* **Text segment**:
Response:   RTMs have historically been concentrated with three inter-dealer brokers in the United States, none of which is a major financial institution. The brokers’ fee structures encourage us to concentrate our trades with them by reducing fees for transactions in excess of certain volumes. Regardless of the fee structure, we trade with the broker that provided the most advantageous all-in price.


h)

  Tell us whether you have changed your original accounting on any repurchase agreements during the last three years. If you have, explain specifically how you determined the original accounting as either a sales transaction or as a collateralized financing transaction noting the specific facts and circumstances leading to this determination. Describe the factors, events or changes which resulted in your changing your accounting and describe how the change impacted your financial statements.
Response:   We have not changed the original accounting on any repo agreements during the last three years.
2)   For those repurchase agreements you account for as collateralized financings, please quantify the average quarterly balance for each of the past three years. In addition, quantify the period end balance for each of those quarters and the maximum balance at any month-end. Explain the causes and business reasons for significant variances among these amounts.
Response:   The table below summarizes the period end and average quarterly balances for repos that are accounted for as secured borrowings, as well as the maximum balance at any month-end during a given quarter.

* **Exercise prompt**:
Does each of these statements agree with the text on repurchase agreements above? Answer yes or no for each and quote the deciding words: (a) At least one of the three inter-dealer brokers is a major financial institution; (b) The brokers lower their fees for transactions that go over certain volumes; (c) The original accounting was changed on some repo agreements during the last three years.

* **Data**:
Relaxed structures from a DFT study of Al on Si's site in a stack of amorphous SiO2 between Ru(0001) electrodes with 1.1 more O per nm²

They can include metastable forms and reference structures, such as a clean host or a free molecule. Learned potentials proposed many of the starting structures, and made any amorphous part.

A periodic cell (AlO74Ru75Si35), relaxed in r2SCAN:
185
Lattice="9.7515 0 0 0.3751 9.7442 0 0.5397 -0.2174 29.5115" pbc="T T T"
Ru 9.485 0.545 0.041
Ru 7.608 2.571 0.009
Ru 3.118 3.881 0.001
Ru 5.742 4.501 0.024
Ru 1.276 5.807 0.035
Ru 3.812 6.392 0.005
Ru 6.498 7.062 0.04
Ru 4.613 8.973 0.04
Ru 7.241 9.661 0.049
Ru 9.126 7.741 0.051
Ru 1.982 8.419 0.094
Ru 3.856 0.816 2.048
Ru 6.48 1.472 2.035
Ru 1.985 2.769 2.031
Ru 4.608 3.405 2.04
Ru 1.229 0.179 2.093
Ru 9.118 2.108 2.071
Ru 7.234 4.062 2.063
Ru 9.859 4.702 2.072
Ru 2.741 5.35 2.098
Ru 5.369 6.007 2.06
Ru 7.977 6.659 2.076
Ru 0.825 7.285 2.119
Ru 3.504 7.944 2.107
Ru 6.126 8.603 2.091
Ru 8.747 9.255 2.09
Ru 9.497 0.613 4.22
Ru 2.387 1.262 4.213
Ru 5.006 1.898 4.204
Ru 7.622 2.546 4.219
Ru 0.503 3.198 4.228
Ru 3.127 3.841 4.219
Ru 5.75 4.497 4.22
Ru 8.38 5.145 4.22
Ru 1.25 5.783 4.225
Ru 3.886 6.442 4.225
Ru 6.5 7.089 4.239
Ru 9.126 7.743 4.242
Ru 1.999 8.394 4.221
Ru 4.631 9.054 4.22
Ru 7.246 9.703 4.229
Ru 1.258 0.165 6.357
Ru 3.883 0.819 6.368
Ru 6.502 1.47 6.394
Ru 9.131 2.121 6.368
Ru 2.003 2.768 6.366
Ru 4.634 3.412 6.378
Ru 7.251 4.066 6.369
Ru 9.871 4.714 6.378
Ru 2.758 5.364 6.388
Ru 5.374 6.009 6.378
Ru 8.007 6.639 6.366
Ru 0.905 7.312 6.353
Ru 3.504 7.969 6.371
Ru 6.124 8.613 6.373
Ru 8.764 9.275 6.356
Ru 6.912 -0.036 8.44
Ru 9.53 0.637 8.409
Ru 2.391 1.262 8.421
Ru 5.001 1.919 8.424
Ru 7.634 2.538 8.423
Ru 0.535 3.189 8.424
Ru 3.138 3.851 8.424
Ru 5.727 4.478 8.427
Ru 1.301 5.793 8.428
Ru 3.881 6.455 8.427
Ru 6.552 7.145 8.44
Ru 9.123 7.799 8.38
Ru 2.024 8.416 8.423
Ru 4.597 9.049 8.429
Ru 8.389 5.137 8.472
O 7.909 7.952 10.049
O 8.467 5.401 10.405
Si 8.267 6.804 11.221
O 9.686 7.183 11.943
O 6.905 6.728 12.078
O 5.316 8.76 12.673
O 4.342 6.293 12.852
O 1.824 5.542 12.984
Si 5.678 7.206 13.034
Si 0.713 6.715 13.34
O 2.459 0.063 13.509
Si 4.056 -0.071 13.712
O 4.036 3.845 13.661
Si 3.317 5.309 13.662
O 4.812 1.347 13.947
O 9.135 6.314 14.169
O 1.487 7.808 14.221
O 6.217 7.038 14.524
O 7.821 3.987 14.655
O 10.046 2.234 14.797
Si 4.299 2.662 14.77
O 4.201 8.722 15.045
Si 2.518 8.834 14.983
O 3.07 5.62 15.216
Si 8.492 5.393 15.301
O 2.877 2.374 15.434
Si 8.934 3.145 15.512
O 1.446 0.207 15.936
Si 1.465 1.807 15.875
O 5.313 2.969 16.006
O 9.681 4.548 16.018
Si 6.247 7.056 16.143
O 7.552 6.108 16.381
O 2.628 7.779 16.644
Si 3.307 6.282 16.652
O 6.604 8.505 16.736
O 8.415 2.365 16.845
O 4.931 6.397 16.822
O 1.142 2.471 17.332
Si 5.547 2.633 17.597
O 6.227 1.183 17.839
O 2.544 5.468 17.829
Si 6.069 9.404 17.985
O 4.498 9.523 17.994
Si 9.458 2.679 18.084
Al 3.083 8.619 18.238
O 6.471 3.746 18.31
O 4.121 2.752 18.359
O 9.044 4.153 18.657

* **Task response**:
(a) No: "none of which is a major financial institution". (b) Yes: "reducing fees for transactions in excess of certain volumes". (c) No: "We have not changed the original accounting on any repo agreements during the last three years."